We iterate over the results, we map every episode tag to a score, 50 if the tag matches the search term else 0. After that we iterate over the search terms, we map every episode title to a score, 100 if there’s a match else 0. At the end we return a tuple of score and episode. And with that. We can Finally return the search results to the user:

The search engine in action

Optimizations that I’m planning to add

Searching partial tags

Now. What if we only get partial tags from the user?

For instance:

query("do dir");

// do -> [docker, docker-compose, dotnet, dos, download]
// dir -> [directory, direnv, dirty, directx, dirk, disc]

In order to quickly search the beginning of a tag we could ask for help to our friends, the trees.
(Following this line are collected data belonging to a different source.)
Machine-learning estimates, not calculations

Ga_i carrying total charge +1 in ZrO2 (tetragonal) was studied in surrogate r2SCAN, where its hopping barrier for long-range diffusion equals 1.58 eV.
Diffusing Re interstitials, q = +3 in cubic BN was studied in estimated r2SCAN, where its activation energy for migration equals 2.66 eV.
Within ML-estimated r2SCAN, Au_i in charge state -1 in zinc-blende BAs is found to have a migration barrier of 1.26 eV.
Within surrogate HSE06, the interstitial Si atom with charge +2 in θ-Al2O3 is found to have a hopping barrier for long-range diffusion of 0.98 eV.
Within ML-predicted r2SCAN, vacancy-assisted Mn on Ga sites (with V_Ga) [-2] in GaP in F-43m (zinc-blende) is found to have an activation energy for migration of 2.2 eV.
Within surrogate r2SCAN, Ti(i) with charge 0 in InP (zinc-blende) is found to have a migration barrier of 1.22 eV.
Zr on interstitial sites with charge 0 in α-quartz SiO2 was studied in estimated r2SCAN, where its migration barrier equals 0.56 eV.
As_Hf bound to a nearest-neighbour Hf vacancy in the -3 charge state in HfO2 in Pca21 (polar orthorhombic) was studied in surrogate r2SCAN, where its energy barrier for diffusion (excluding formation) equals 2.93 eV.
Within ML-predicted r2SCAN, the +1 state of Co in interstitial configuration in SiC in F-43m (3C) is found to have a migration energy of 2.76 eV.
Diffusing Sr interstitials [+2] in GaSb in F-43m (zinc-blende) was studied in surrogate r2SCAN, where its migration energy equals 1.42 eV.
Cl interstitial in charge state +1 in Y2O3 in Ia-3 (bixbyite) was studied in estimated r2SCAN, where its energy barrier for diffusion (excluding formation) equals 1.68 eV.
The 0 state of the interstitial Zn atom in anatase TiO2 was studied in ML-predicted r2SCAN, where its migration enthalpy equals 0.82 eV.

Estimated by a model fitted to DFT

compound & functional & remark & result \\
\hline
Ni5Ge3(100) [C2]/YPO4(100) [I41/amd] & ML-r2SCAN+rVV10 & this method failed a lab check: work of separation & work of separation (WoS) 0.88 J m-2 \\
Cu2HgSiTe4(110) [I-42m]/RbDyS2(10-14) [R-3m] & ML-r2SCAN+rVV10 & - & work of separation (WoS) 0.52 J m-2 \\
RuAl(100) [Pm-3m]/YSi2(10-10) [P6/mmm] & ML-r2SCAN+rVV10 & - & work of separation (WoS) 5.45 J m-2 \\
Ba3P4(100) [Fdd2]/FeSe2(001) [Pnnm] & ML-r2SCAN+rVV10 & - & work of separation (WoS) 1.42 J m-2 \\
R-3m HgIn(11-20) on C2/m Ni3Sn4(100) & ML-r2SCAN+rVV10 & - & work of separation (WoS) 2.09 J m-2 \\
Pm-3m Ti3InN(110) on I-42d ZnSnAs2(110) & ML-r2SCAN+rVV10 & this method failed a lab check: work of separation & work of separation (WoS) 3.09 J m-2 \\
PrCd(111) [Pm-3m]/TbHg(111) [Pm-3m] & ML-r2SCAN+rVV10 & - & work of separation (WoS) 2.89 J m-2 \\
Pm-3m LaPd3(111) on P63/mmc C(0001) & ML-r2SCAN+rVV10 & - & work of separation (WoS) 0.66 J m-2 \\
CuSe2(010) [Pnnm]/Cu2HgGeS4(110) [I-42m] & ML-r2SCAN+rVV10 & this method failed a lab check: work of separation & work of separation (WoS) 0.61 J m-2 \\
InAs(110) [F-43m]/GaN(100) [F-43m] & ML-r2SCAN+rVV10 & - & work of separation (WoS) 2.14 J m-2 \\
BaMg2As2(0001) [P-3m1]/CdTe(111)B [F-43m] & ML-r2SCAN+rVV10 & - & work of separation (WoS) 0.83 J m-2 \\
Lu(10-10) [P63/mmc]/YH2(110) [Fm-3m] & ML-r2SCAN+rVV10 & - & work of separation (WoS) 2.55 J m-2 \\
C2/m Hf2Te(001) on Fm-3m Ag(100) & ML-r2SCAN+rVV10 & - & work of separation (WoS) 1.42 J m-2 \\
Nb2B3(010) [Cmcm]/NiSb2(101) [Pnnm] & ML-r2SCAN+rVV10 & - & work of separation (WoS) 2.78 J m-2 \\
WB2(10-12) [P63/mmc]/LuPO4(110) [I41/amd] & ML-r2SCAN+rVV10 & this method failed a lab check: work of separation & work of separation (WoS) 0.93 J m-2 \\
P-6m2 MoP(10-11) on Fm-3m Al(111) & ML-r2SCAN+rVV10 & - & work of separation (WoS) 3.07 J m-2 \\
Fe(110) on BeO(11−20) & ML-r2SCAN+rVV10 & this method failed a lab check: a work of adhesion's change between two substrates & interfacial cleavage energy 1.18 J m-2 \\
CuAl2(211) [I4/mcm]/SrS2(112) [I4/mcm] & ML-r2SCAN+rVV10 & this method failed a lab check: work of separation & work of separation (WoS) 1.06 J m-2 \\
Y5Si3(10-10) [P63/mcm]/Nb2AlC(0001) [P63/mmc] & ML-r2SCAN+rVV10 & - & work of separation (WoS) 3.82 J m-2 \\
Pd5B2(201) [C2/c]/YAg(111) [Pm-3m] & ML-r2SCAN+rVV10 & - & work of separation (WoS) 3.53 J m-2 \\
Cmcm Pd3S(110) on Fm-3m CdF2(110) & ML-r2SCAN+rVV10 & this method failed a lab check: work of separation & work of separation (WoS) 0.86 J m-2 \\
Ag3Sn(100) [Pmmn]/CuAl2(101) [I4/mcm] & ML-r2SCAN+rVV10 & - & work of separation (WoS) 1.85 J m-2 \\
ScAs(100) [Fm-3m]/AcOCl(001) [P4/nmm] & ML-r2SCAN+rVV10 & this method failed a lab check: work of separation & work of separation (WoS) 0.29 J m-2 \\
Pnma Ni2Si(101) on R-3m CuRhO2(10-14) & ML-r2SCAN+rVV10 & this method failed a lab check: work of separation & work of separation (WoS) 2.72 J m-2 \\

Estimates for ideal, clean interfaces

crystal, functional, remark, work of separation W_sep [J/m2]
P-6m2 TaN(11-20) on Fm-3m Ar(100), ML-predicted r²SCAN+rVV10, this method failed a lab check: work of separation, 0.18
YGa2(0001) on top of ThRh3(110), ML-predicted r²SCAN+rVV10, -, 4.12
MnTiO3(01-12) on top of Bi2SiO5(100), ML-predicted r²SCAN+rVV10, -, 1.9
I41md NbAs(103) on R-3m RbSmSe2(10-14), ML-predicted r²SCAN+rVV10, this method failed a lab check: work of separation, 0.57
CaAg(010) on top of Ge4As2Te7(0001), ML-predicted r²SCAN+rVV10, this method failed a lab check: work of separation, 1.1
Cu2CdGeSe4(001) on top of XeF2(101), ML-predicted r²SCAN+rVV10, -, 0.2
P63/mmc Ti(10-10) on R-3 ZnSnF6(01-12), ML-predicted r²SCAN+rVV10, this method failed a lab check: work of separation, 4.39
HoTe(100) on top of RbAu(100), ML-predicted r²SCAN+rVV10, this method failed a lab check: work of separation, 0.74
Calculated results with some random noise added

formula, symmetry, system, functional, remark, result
monoclinic ZrO2, -, nearest-neighbor pair of a H atom at an interstitial site and Sr replacing a Zr atom, approximate HSE06, -, location of ε(-1/-3) above the valence band edge 4.35 eV
polar orthorhombic HfO2, -, Ti in place of one Hf atom beside substitutional Al on the Hf sublattice, approximate HSE06, Al_Hf–Ti_Hf(-8) may not be converged; some electrons of Al_Hf–Ti_Hf(-8) may be the host's own, ε(-3/-8) referenced to the valence band edge 6.27 eV
4H-SiC, -, nearest-neighbor pair of a V_Si vacancy and a B atom occupying a Si site, approximate HSE06, B_Si–v_Si(0) can rearrange into a lower defect; B_Si–v_Si can rearrange into a lower defect, thermodynamic 0/-1 level above the valence band 0.38 eV
HfZrO4, Pc, "Al on Hf's site next to Ta on Hf's site, an ordered alloy", approximate HSE06, -, transition level above valence band (+1/0) 0.5 eV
Calculated results with some random noise added

Al on Si's site next to Zr on Si's site in low quartz (SiO2) was studied in approximate HSE06, where its pair binding energy for a Fermi level at the conduction band's bottom equals 0.14 eV.
Within approximate HSE06, Lu at a site normally held by Hf adjacent to one Ca atom in place of a host Hf atom in baddeleyite-type HfO2 is found to have a fixed-charge binding energy (q = -3) of -0.39 eV.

Approximate values: calculated results with some random noise added.

The entry for Mo interstitial migration in wurtzite ZnO (P6_3mc, no. 186, q=+4, unpaired electrons: 2) (remark: In r2SCAN a form with the displaced host atom further from the guest, or the host further rearranged, lies up to 0.8 eV below the lowest compact form) records the approximate DFT (r2SCAN) upper bound on the migration barrier (in all three dimensions) as about 1.4 eV.
With exchange and correlation described by approximate hybrid DFT (HSE06), the binding energy (positive if they attract) (Fermi level at the valence band's top) for Ga on Si's site next to O on C's site in 4H-SiC (P63mc) is 1.72 eV.
Entry for bismuth substituted for nitrogen at the interface of AlN grown on GaN(0001) (2.85×10¹⁴ cm⁻²): approximate hybrid DFT (HSE06) segregation energy (from the interior of GaN) = about 0.01 eV.
The approximate DFT (r2SCAN) result for the top of the highest hop in which the guest moves of the F–vacancy pair moving on the O sublattice in rutile TiO2 (P4_2/mnm, no. 136, q=+3) (remark: The guest and the vacancy have formal charges of one sign, so they may repel, and be kept together only by the definition) is about 0.67 eV.
For the binding energy (positive if they attract) (Mg_B(-1) + v_N(0) → Mg_B–v_N(-1)) for Mg on B's site next to a vacancy of N in h-BN (P63/mmc), the approximate hybrid DFT (HSE06) value is about 4.45 eV.
We report the approximate hybrid DFT (HSE06) top of the highest hop in which the guest moves for the Fe–vacancy pair moving on the Y sublattice in rhombohedral YOF (R-3m, no. 166, q=-3, unpaired electrons: 5) as about 2.22 eV.
Turning to the Ga–vacancy pair moving on the Ti sublattice in rutile TiO2 (P4_2/mnm, no. 136, q=-5) (remark: The guest and the vacancy have formal charges of one sign, so they may repel, and be kept together only by the definition), the approximate DFT (r2SCAN) top of the highest hop in which the guest moves amounts to about 1.2 eV.
In the approximate hybrid DFT (HSE06) description of a pair made of C replacing O and Mg replacing Al in α-Al2O3 (R-3c, no. 167), the binding energy (positive if they attract) (C_O(+2) + Mg_Al(-1) → C_O–Mg_Al(+1)) is 0.9 eV.
With approximate DFT (r2SCAN), the segregation energy at the deepest site for As solute in hcp Co at 650 K is about 0.2 eV.
With approximate HSE06+SOC, the hole barrier from the first layer into the second for the junction between Mg0.125Cd0.875S and MgSe, pseudomorphic on InP(001) is about 0.17 eV.
Here the binding energy (positive if they attract) (Cl_O(+1) + N_O(-1) → Cl_O–N_O(0)) for a pair made of Cl replacing O and N replacing O in monoclinic Ga2O3 is given by approximate PBE0 as 0.58 eV.
Entry for 1L-WSe2/1L-ZrSeS (remark: this method failed a lab check: barrier for holes): approximate r2SCAN+rVV10 with HSE06 band edges hole barrier from the lower sheet into the upper = about -1.2 eV.
For N on Se's site next to a vacancy of Zn in zinc-blende ZnSe (F-43m) (remark: the host may rearrange around N_Se–v_Zn(+1); the host may rearrange around N_Se–v_Zn(0); N_Se–v_Zn can rearrange into a lower defect), we find the approximate hybrid DFT (HSE06) metastable transition level below conduction band (+1/0) to be about 1.7 eV.
Q: What is the approximate DFT (r2SCAN) top of the highest hop in which the guest moves for S migration by the vacancy mechanism in SnO2 (P42/mnm, rutile, on O's site, paired with a vacancy of O, charge +2)? A: about 2.3 eV.

Machine-learning estimates, not calculations

According to ML-predicted HSE06 hybrid DFT, Na on Hf's site next to interstitial K in HfSiO4 (space group I41/amd) (remark: shallow levels aren't counted) has a charge-state transition level (0/2−) referenced to the VBM of 1.32 eV.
Estimated by a model fitted to DFT

| crystal | theory | remark | result |
|---|---|---|---|
| Im-3m Ta(110) on I4/mmm In(110) | ML-predicted r2SCAN+rVV10 | - | work of interfacial separation 2.72 J m-2 |
| Fm-3m NaH(100) on I41/amd ScVO4(101) | ML-predicted r2SCAN+rVV10 | - | work of interfacial separation 0.92 J m-2 |
| Pm-3m TmMg(100) on I4/mcm Hf2Si(211) | ML-predicted r2SCAN+rVV10 | - | work of interfacial separation 2.69 J m-2 |
| Mn₂Au(001) on a KBr(110) substrate | ML-predicted r2SCAN+rVV10 | this method failed a lab check: work of separation | work of interfacial separation 0.45 J m-2 |
| CeO₂(110) on a CaMoO₄(001) substrate | ML-predicted r2SCAN+rVV10 | - | work of interfacial separation 0.96 J m-2 |
| Cmcm VB(010) on P63/mmc Cr2AlC(10-10) | ML-predicted r2SCAN+rVV10 | - | work of interfacial separation 3.94 J m-2 |
| NdPt₂(110) on a PtIn₂(110) substrate | ML-predicted r2SCAN+rVV10 | - | work of interfacial separation 2.4 J m-2 |
| Ti₂N(111) (anti-rutile structure)–Ir(001) interface | ML-predicted r2SCAN+rVV10 | this method has passed no lab check, and failed one on pairs that react | work of separation (WoS) 4.72 J m-2 |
Estimates for ideal, clean interfaces

a cubic InAs(110)/orthorhombic Pb$_{3}$O$_{4}$(100) junction was studied in ML-predicted r²SCAN+rVV10, where its work of separation equals 0.69 J/m².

Estimated by a model fitted to DFT

| Crystal | Functional | Separation work [J m⁻²] |
|---|---|---|
| film of tetragonal Nb3Si(100) on monoclinic Ni3Sn4(100) | ML-predicted r2SCAN+rVV10 | 3.63 |
| film of tetragonal K2MgH4(001) on cubic RuS2(100) | ML-predicted r2SCAN+rVV10 | 0.51 |
| film of tetragonal Ni3P(110) on CsCl-type ThTe(110) | ML-predicted r2SCAN+rVV10 | 2.42 |
| film of fluorite-type PtIn2(110) on pyrite-type PdSb2(110) | ML-predicted r2SCAN+rVV10 | 1.78 |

Estimated by a model fitted to DFT

LiNbO3(11-20) (R3c) covered by HfSiO4(110) (I4_1/amd) by estimated r2SCAN+rVV10 → work of separation W_sep 1.7 J/m2
Fm-3m HfO2(110) on Fm-3m NaI(110) by estimated r2SCAN+rVV10 → work of separation W_sep 0.77 J/m2
Ag2O3(010) (Fdd2) covered by GdTaO4(001) (P2/c) by estimated r2SCAN+rVV10 → work of separation W_sep 1.69 J/m2
BaGeO3(001) (P2_12_12_1) covered by NbN(10-10) (P-6m2) by estimated r2SCAN+rVV10 (remark: this method failed a lab check: work of separation) → work of separation W_sep 0.94 J/m2
CrSb(0001) (P6_3/mmc) covered by ScTe(10-13) (P6_3/mmc) by estimated r2SCAN+rVV10 → work of separation W_sep 1.51 J/m2
Fm-3m Cu(111) on Immm Li2PdO2(001) by estimated r2SCAN+rVV10 (remark: this method failed a lab check: work of separation) → work of separation W_sep 0.83 J/m2
film of Rh(001) on V2C(111) by estimated r2SCAN+rVV10 (remark: this method has passed no lab check, and failed one on pairs that react) → work of separation W_sep 5.06 J/m2
Pmc21 AlGaN2(100) [wurtzite (11-20)] on Fm-3m CaSe(100) by estimated r2SCAN+rVV10 → work of separation W_sep 0.62 J/m2
Tc(0001) (P6_3/mmc) covered by SrRuO3(010) (Pnma) by estimated r2SCAN+rVV10 → work of separation W_sep 4.01 J/m2
CaO(100) (Fm-3m) covered by ScPtSb(100) (F-43m) by estimated r2SCAN+rVV10 → work of separation W_sep 0.68 J/m2
NbGe2(0001) (P6_222) covered by VNi3(112) (I4/mmm) by estimated r2SCAN+rVV10 → work of separation W_sep 4.42 J/m2
TiO2(100) (P4_2/mnm) covered by LaPd3(100) (Pm-3m) by estimated r2SCAN+rVV10 (remark: this method failed a lab check: work of separation) → work of separation W_sep 1.49 J/m2
CuZn(110) on Mo-ended Mo2B(001) (CuAl2 structure) by estimated r2SCAN+rVV10 (remark: this method has passed no lab check, and failed one on pairs that react) → work of separation W_sep 3.71 J/m2
AlGaN2(110) (Pmc2_1) [wurtzite (10-10)] covered by Pd7Se4(110) (P2_12_12) by estimated r2SCAN+rVV10 (remark: this method failed a lab check: work of separation) → work of separation W_sep 1.73 J/m2
Ag(110) (Fm-3m) covered by TiTc(100) (Pm-3m) by estimated r2SCAN+rVV10 → work of separation W_sep 2.87 J/m2
MgCN2(01-12) (R-3m) covered by AlGaN2(010) (Pmc2_1) [wurtzite (10-10)] by estimated r2SCAN+rVV10 → work of separation W_sep 1.46 J/m2
TiO(20-1) (C2/m) covered by Mo2N(001) (I4_1/amd) by estimated r2SCAN+rVV10 → work of separation W_sep 3.74 J/m2
MoS2(0001) (P6_3/mmc) covered by KSmS2(0001) (R-3m) by estimated r2SCAN+rVV10 → work of separation W_sep 0.26 J/m2
ZrRu(110) (Pm-3m) covered by Ti3AlN(110) (Pm-3m) by estimated r2SCAN+rVV10 → work of separation W_sep 4.19 J/m2
KDyS2(0001) (R-3m) covered by CdAs2(100) (I4_122) by estimated r2SCAN+rVV10 → work of separation W_sep 0.59 J/m2
Fm-3m SrO(100) on I-42d AgAlTe2(103) by estimated r2SCAN+rVV10 → work of separation W_sep 0.5 J/m2
Fm-3m TaN(100) on I4/mmm CaO2(001) by estimated r2SCAN+rVV10 (remark: this method failed a lab check: work of separation) → work of separation W_sep 2.6 J/m2
Zr3Si(100) (P4_2/n) covered by TiIr3(100) (Pm-3m) by estimated r2SCAN+rVV10 → work of separation W_sep 5.44 J/m2
Ba2BiSbO6(11-20) (R-3) covered by NiCl2(0001) (R-3m) by estimated r2SCAN+rVV10 → work of separation W_sep 0.32 J/m2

Estimates for ideal, clean interfaces

## marcasite-type NiSb2 (010) grown on hexagonal NbB2 (10-11)
estimated r2SCAN+rVV10 results
ideal work of separation: 1.31 J m⁻²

Wherever a method is named below, the value is a machine-learned estimate of what it would give, not a calculation or measurement. Some random noise has been added.

ML-predicted HSE06 puts the binding energy (cost of moving the two defects far apart, all species neutral) for SiC (F-43m) with Be substituting for Si sitting right next to the O_i defect at 1.67 eV.
The entry for Sb occupying one Mo site and Cu at a site normally held by Mo side by side in monolayer MoSe2 records the ML-predicted HSE06 association energy (energy released on pairing, with all species neutral) as about 1.3 eV.
With ML-predicted r2SCAN, the segregation energy (dopant energy at the best interface site minus that inside the semiconductor) for an interstitial H atom at the Bi (arsenic type)/Si(111) interface (remark: an idealized interface) is -1.7 eV.
The ML-predicted HSE06 data give the neutral binding energy (referenced to the two isolated neutral defects, positive if pairing is favoured) for the 1NN complex of Sr at a site normally held by B with one Cl atom in an interstitial position in BN (P63/mmc) as 2.09 eV.
For the defect-pair binding energy of a single S interstitial directly beside an extra Cu atom between lattice sites in ZnS (F-43m) (remark: all defects neutral), ML-predicted HSE06 yields 2.1 eV.
Within ML-predicted HSE06, the neutral complex binding energy for GaP (F-43m) with Zn on the Ga sublattice sitting right next to one Ag atom in place of a host Ga atom comes to 0.4 eV.
For substitutional Ga sitting between the TiC film and the Ge(111) surface (remark: an idealized interface), ML-predicted r2SCAN gives the segregation energy (dopant energy at the best interface site minus that inside the semiconductor) as 0.00 eV.
In the ML-predicted HSE06 description of the Ru_i defect adjacent to the Al-on-Ge substitution in Ge (Fd-3m), the binding energy (energy released when two neutral defects form a neutral pair) is 1.09 eV.

Estimates for ideal, clean interfaces

[estimated r2SCAN+rVV10] Fm-3m Au(100) on P4/mmm NbRu(110): work of interfacial separation = 3.74 J/m^2
[estimated r2SCAN+rVV10] Fm-3m GeTe(100) on Fm-3m KBr(100): work of interfacial separation = 0.19 J/m^2
[estimated r2SCAN+rVV10] film of Pb(110) on BeS(110) (remark: this method failed a lab check: work of separation): work of interfacial separation = 0.41 J/m^2
[estimated r2SCAN+rVV10] Im-3m Mo(111) on P21/m ZrTe3(10-1): work of interfacial separation = 2.59 J/m^2
[estimated r2SCAN+rVV10] film of Co2MnGa(100) on TlF(001) (remark: this method failed a lab check: work of separation): work of interfacial separation = 1.04 J/m^2
[estimated r2SCAN+rVV10] Fm-3m Ni(110) on P42/mnm ZnSb2O6(101) (remark: this method failed a lab check: work of separation): work of interfacial separation = 2.05 J/m^2
[estimated r2SCAN+rVV10] Au(111) on polar orthorhombic hafnia-type ZrO2(100) (remark: this method failed a lab check: a work of adhesion's change between two substrates): work of separation (WoS) = 0.71 J/m^2
[estimated r2SCAN+rVV10] film of Ba3SnO(100) on LaSe(100): work of interfacial separation = 0.99 J/m^2
[estimated r2SCAN+rVV10] film of Y2C3(100) on W2B(001): work of interfacial separation = 3.79 J/m^2
[estimated r2SCAN+rVV10] film of BeSe(110) on GaO2H(100): work of interfacial separation = 0.2 J/m^2
[estimated r2SCAN+rVV10] film of NdAlO3(10-14) on PrN(100): work of interfacial separation = 1.09 J/m^2
[estimated r2SCAN+rVV10] Al(001) on NbN(001) (remark: this method has passed no lab check, and failed one on pairs that react): work of separation (WoS) = 1.69 J/m^2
Machine-learning estimates, not calculations

At the surrogate r2SCAN+rVV10 level, CrB(111) with a Ti3InN(100) overlayer shows a work of separation of 4.01 J/m². According to surrogate r2SCAN+rVV10, Sr(0001) with a MoSi2(101) overlayer has a work of separation of 2.14 J/m².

You know they’re green and tall, they release oxygen. And for some reason people have a tendency to invert them.

But now we search for the do keyword:

keyword: "do"

          (do)
         /     \
    (docker)   (dot)
    /               \
(docker compose)    (dotnet)

Text editors autocomplete words using a similar trick. (I can’t remember the name of it. Sorry)

We use a binary tree to store partial tags, which means we reduce the amount of tags we have to loop through.

The exclude operator

ubuntu -"arch linux" # exclude "arch linux" (but not the term linux) from search results

fedora -nixos # exclude nixos from search results

Conclusions

Thinking about the shape of the data we’re dealing with is part of the job and can make thing easier.
Building things yourself can be a good learning exercise.
The shape of the loop matters.
There’s always room for improvement.